Paul Gross (right) headed due west – to Alberta – to film his labour of love, Passchendaele.
PASSCHENDAELE written and directed by Paul Gross, with Gross, Caroline Dhavernas, Joe Dinicol and Gil Bellows. An Alliance release. 90 minutes. Opens Friday (October 17). For venues and times, see Movies.
As Paul Gross walks into the small room at the new Alliance offices, he's looking down at his Blackberry and muttering under his breath. He smiles wearily and says, "Just got it and have no fucking idea how it works. I'm a Luddite, you know."
The description fits with his near-retro image: square-?jawed, old-fashioned leading man and, in Passchendaele, his labour of love, First World War hero.
Passchendaele, part war pic and part romance, grew out of his grandfather's stories - grudgingly given - of his experiences in the trenches.
The film seems to have its own visual divide. The First World War, says Gross, came at the cultural turning point between the Old World and modernity. That's why the scenes set in Alberta are large and expansive and the war scenes set in Belgium are chaotic and terrifying.
"It's the difference," he says, "between Vaughan Williams and Igor Stravinsky."
Whoa, I think to myself, looking straight into his very blue eyes. Not just a pretty face.
But that's obvious from the movie itself, which Gross wrote, directed and stars in. The film, the opening night gala at last month's Toronto Film Festival, shows immense craft, especially in the battle scenes, and great passion for its subject.
It might not press the big box office buttons, but Gross thinks it's a story that deserves major attention.
"We sent 640,000 troops into that war, and 60,000 died in the trenches. When you think about how huge the reaction is now to losing 100 soldiers in Afghanistan, you get a sense of the extent of the impact then," he says with intensity.

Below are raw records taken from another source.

ML estimates:

ordered CdTe<sub>0.75</sub>S<sub>0.25</sub> (space group No. 215), Cd vacancy migration, ion charge: 2, path: the easiest | ML-HSE06 on a learned potential's paths | migration energy barrier: 0.83 eV
Na<sub>4</sub>Ta<sub>3</sub>NbO<sub>12</sub> (space group No. 146), Na vacancy migration, ion charge: 1, path: the easiest | ML-r²SCAN on a learned potential's paths | migration energy barrier: 1.20 eV
ordered ZnTe<sub>0.25</sub>S<sub>0.75</sub> (space group No. 215), Zn<sub>i</sub> diffusion, ion charge: 2, path: the easiest | ML-r²SCAN on a learned potential's paths | migration energy barrier: 0.46 eV
ZnTa2O6 (space group C2/c), Zn migration by the vacancy mechanism, charge: 2, path: the easiest | ML-HSE06 on a learned potential's paths | migration energy barrier: 1.23 eV
La<sub>2</sub>Se<sub>2</sub>S (space group No. 166), S vacancy migration, ion charge: -2, path: the easiest | ML-HSE06 on a learned potential's paths | migration energy barrier: 1.45 eV
LiAlGa (space group No. 129), Al<sub>i</sub> diffusion, path: the easiest | ML-r²SCAN on a learned potential's paths | migration energy barrier: 0.41 eV
Ba<sub>8</sub>ZnGe<sub>2</sub> (space group No. 12), Ge vacancy migration, path: the easiest | ML-r²SCAN on a learned potential's paths | migration energy barrier: 1.63 eV
Ca<sub>3</sub>Al<sub>2</sub>S<sub>6</sub> (space group No. 139), Ca vacancy migration, ion charge: 2, path: the easiest | ML-HSE06 on a learned potential's paths | migration energy barrier: 0.62 eV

cubic HoTe (100) on top of monoclinic As$_2$Se$_3$ (010) by ML-r²SCAN+rVV10 with HSE06 band edges (remark: this method failed a lab check; 4f levels left out) => n-type Schottky barrier height 0.88 eV
hexagonal Cr$_2$AlC (0001) on top of tetragonal ZnF$_2$ (100), coincidence cell 2 by ML-r²SCAN+rVV10 with HSE06 band edges (remark: this method failed a lab check) => n-type Schottky barrier height 1.47 eV
cubic TmAu (110) on top of hexagonal BaAgSb (0001), coincidence cell 2 by ML-r²SCAN+rVV10 with HSE06 band edges (remark: this method failed a lab check; 4f levels left out) => n-type Schottky barrier height 0.71 eV
Pnnm Pd2B(101) on R-3c TeO3(01-12), fit 4 by ML-r²SCAN+rVV10 with HSE06 band edges (remark: this method failed a lab check) => n-type Schottky barrier height 0.07 eV
P63/mmc Zr(10-11) on P2/c LuTaO4(010) by ML-r²SCAN+rVV10 with HSE06 band edges (remark: this method failed a lab check) => n-type Schottky barrier height 0.93 eV
face-centered cubic Au (100) on top of trigonal CaCd$_2$As$_2$ (0001) by ML-r²SCAN+rVV10 with HSE06 band edges (remark: this method failed a lab check) => n-type Schottky barrier height 0.72 eV
P4/mmm CuAu(101) on Fdd2 Ba3P4(110) by ML-r²SCAN+rVV10 with HSE06 band edges (remark: this method failed a lab check) => n-type Schottky barrier height 0.41 eV
tetragonal Ir$_3$Si (001) on top of B1 MgO (100), coincidence cell 2 by ML-r²SCAN+rVV10 with HSE06 band edges (remark: this method failed a lab check) => n-type Schottky barrier height 3.76 eV
tetragonal NbP (101) on top of cubic SrS (100) by ML-r²SCAN+rVV10 with HSE06 band edges (remark: this method failed a lab check) => n-type Schottky barrier height 0.93 eV
cubic SrPd$_2$ (100) on top of β-BaB$_2$O$_4$ (11$\bar{2}$0) by ML-r²SCAN+rVV10 with HSE06 band edges (remark: this method failed a lab check) => n-type Schottky barrier height 1.49 eV
hexagonal WB$_2$ (0001) on top of cubic Ag$_2$MoO$_4$ (110) by ML-r²SCAN+rVV10 with HSE06 band edges (remark: this method failed a lab check) => n-type Schottky barrier height 1.76 eV
Pnma NiGe(101) on P-43m Cu3NbS4(110) by ML-r²SCAN+rVV10 with HSE06 band edges (remark: this method failed a lab check) => n-type Schottky barrier height 1.17 eV
P63/mmc AuSn(10-11) on R-3m Sb2Te3(0001) by ML-r²SCAN+rVV10 with HSE06 band edges (remark: this method failed a lab check) => n-type Schottky barrier height -0.21 eV
cubic SrTl (110) on top of hexagonal BN (0001) by ML-r²SCAN+rVV10 with HSE06 band edges (remark: this method failed a lab check) => n-type Schottky barrier height 1.07 eV
face-centered cubic Pt (110) on top of tetragonal Pb$_2$ZrTiO$_6$ (100) [perovskite (110)] by ML-r²SCAN+rVV10 with HSE06 band edges (remark: this method failed a lab check) => n-type Schottky barrier height 1.74 eV
rhombohedral Bi$_4$Se$_3$ (0001) on top of cubic Ge (111) by ML-r²SCAN+rVV10 with HSE06 band edges (remark: this method failed a lab check) => n-type Schottky barrier height 0.60 eV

"We only had 8 million people in this country at the time of the First World War, which means that almost one-10th of the entire population went to fight."
Gross had to recreate the brutal conditions in the battlefield, fabricating rain and flooding trenches where hardworking actors definitely suffered for their craft. Since the film was shot in Alberta - Gross credits Ralph Klein and his province as major funders - temperatures weren't exactly tropical.
"The water was so cold that in five minutes you couldn't feel your fingers," he says, flexing his hand to demonstrate.
Just days before our conversation, Gross's trip to Afghanistan, where he was set to show the film to Canadian troops, was cancelled.
When I suggest that a film that questions the virtue of war might not fly over there, he makes the familiar distinction between supporting the troops and supporting the mission, and goes on to explain that he wanted to show the film to Canadian soldiers because many of them appear in the movie itself.
"We actually had people from the Canadian armed forces as part of the shoot," he explains. "They were great - they're just so damned organized. You say to most extras, ‘Move over there' and they go all over the place.
"Tell soldiers to move over there and they're there as a unit" - he snaps his fingers - "just like that."